What's coming at the Vanderbilt Yard? More columns needed to support roof, on first block, that will serve as platform for tower construction.
This is the seventh of ten articles on the 6/7/22 meeting of the Atlantic Yards Community Development Corporation. The first concerned the affordable housing timetable. The second assessed an estimated 2031 completion date. The third addressed the impact of a potential Greenland default. The fourth concerned expectations of 421-a benefits. The fifth concerned the deadline for the Urban Room. The sixth addressed timing for the school. The eighth discussed community impacts of construction. The ninth concerned plans for B12/B12 affordable housing. The tenth concerned the Open Meetings Law.
From presentation (at bottom) |
At the meeting, Scott Solish of Greenland USA, which owns nearly all of master developer Greenland Forest City Partners, explained the planned work.
It starts in the area of B5, the building site just east of Sixth Avenue between Atlantic Avenue and Pacific Street, part of Block 1120.
After the columns are installed, then comes a roof on top. That will occur in three sections, including sites for the three towers over the block: B5, B6, and B7.
Director Gib Veconi asked if separate contractors were working on the platform and on B5 or if it's being done by the same firm. (At that time, no contractor had been named, but the contractors for the platform were revealed in another document, as I wrote today.)
"It can be done by the same firm and it can be done by different firms," Solish said, noting that they saw the "platform contract as a single contract done by one firm"--actually two--"and then the vertical buildings can be done by different firms through a segregation of those teams."

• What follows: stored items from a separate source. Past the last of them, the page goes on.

DFT results

wurtz-stannite Cu$_2$MnSiSe$_4$ | PBEsol | cell volume per atom: 21 Å3/atom
MgCdZn4Se6 [P3m1] | PBEsol | cell volume per atom: 24 Å3/atom
MgHg$_3$S$_4$ [P-43m] | PBEsol | cell volume per atom: 25 Å3/atom
Pb$_2$CdBeTe$_4$ [P3m1] | PET-OMat-S (machine-learned potential) | cell volume per atom: 37 Å3/atom
ScTi$_5$N$_6$ [C2/m], at 2 GPa | GFN1-xTB (tight binding) | cell volume per atom: 9 Å3/atom
Y$_2$Sn$_3$Si$_2$ [C2/m] | r2SCAN+rVV10 | cell volume per atom: 23 Å3/atom
Cd2Al2SiGeO8F2 [C2], -0.8% uniaxial strain along [010] | PBEsol | cell volume per atom: 11 Å3/atom
Pt$_2$CuSi [Fmmm] | PET-OMat-S (machine-learned potential) | cell volume per atom: 14 Å3/atom
HfTi$_7$O$_{16}$ [P1], under uniaxial strain of +1% in the [001] direction | r2SCAN | cell volume per atom: 11 Å3/atom
Ag2CoAl3 [P3m1] | MACE-MPA-0 (machine-learned potential) | cell volume per atom: 15 Å3/atom
RbBaP [F-43m] | PET-OMAD-S (machine-learned potential) | cell volume per atom: 38 Å3/atom
Fe$_5$Co$_6$In [Immm] | r2SCAN | cell volume per atom: 12 Å3/atom
ScPtCuTl [F-43m] | r2SCAN+SOC | cell volume per atom: 17 Å3/atom
Gd$_4$SnPTe$_2$ [Imma], C2/m ordering, 62% unlike pairs | PET-OMat-S (machine-learned potential) | cell volume per atom: 29 Å3/atom
C$_2$H$_6$Cd [P2$_1$/c] | r2SCAN+D3(BJ) | cell volume per atom: 10 Å3/atom [experiment: volume = 11.16 Å³/atom (150 K, diffraction)]
MoRu$_2$Ni [P4/mmm] | LAK | cell volume per atom: 14 Å3/atom
NbMoIr$_2$Co$_4$ [Amm2] | PBEsol | cell volume per atom: 13 Å3/atom
Y3MnFeSb3O14 [R-3m] | PBEsol | cell volume per atom: 12 Å3/atom
Ti3TaCo4 [R-3m] | BEEF-vdW | cell volume per atom: 13 Å3/atom
C$_6$Br$_3$I$_3$ [C2/c] | rev-vdW-DF2 | cell volume per atom: 25 Å3/atom
Sb4SeTe5 [Imm2], at 4.5 GPa | r2SCAN | cell volume per atom: 29 Å3/atom
Mg$_2$SiGeP$_2$As$_2$ [P1], P1 ordering, 50% unlike pairs | PET-OMat-S+D3(BJ) (machine-learned potential) | cell volume per atom: 22 Å3/atom
Cu$_2$CdSnSe$_3$Te [Amm2] | PBEsol | cell volume per atom: 25 Å3/atom
SrPbGe2O6 [Fm-3m], +0.75% uniaxial strain along [111] | PBEsol | cell volume per atom: 11 Å3/atom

What seems to be sticking up in the center is a roof over a street-level ramp at Sixth Avenue. B5, he said would have that "kind of incorporated through the ground floor. So just it's a very tight complex site that's been fully designed and vetted with design professionals and signed off on by the [LIRR] under their own processes.... That driveway in that ramp remain in place and become kind of an enclosed tunnel for the railroad sole purpose of driving vehicles in and out of the yard."
Block 1121, where trains are stored/serviced |
LIRR questions
Director Drew Gabriel asked if the LIRR has 24-hour access.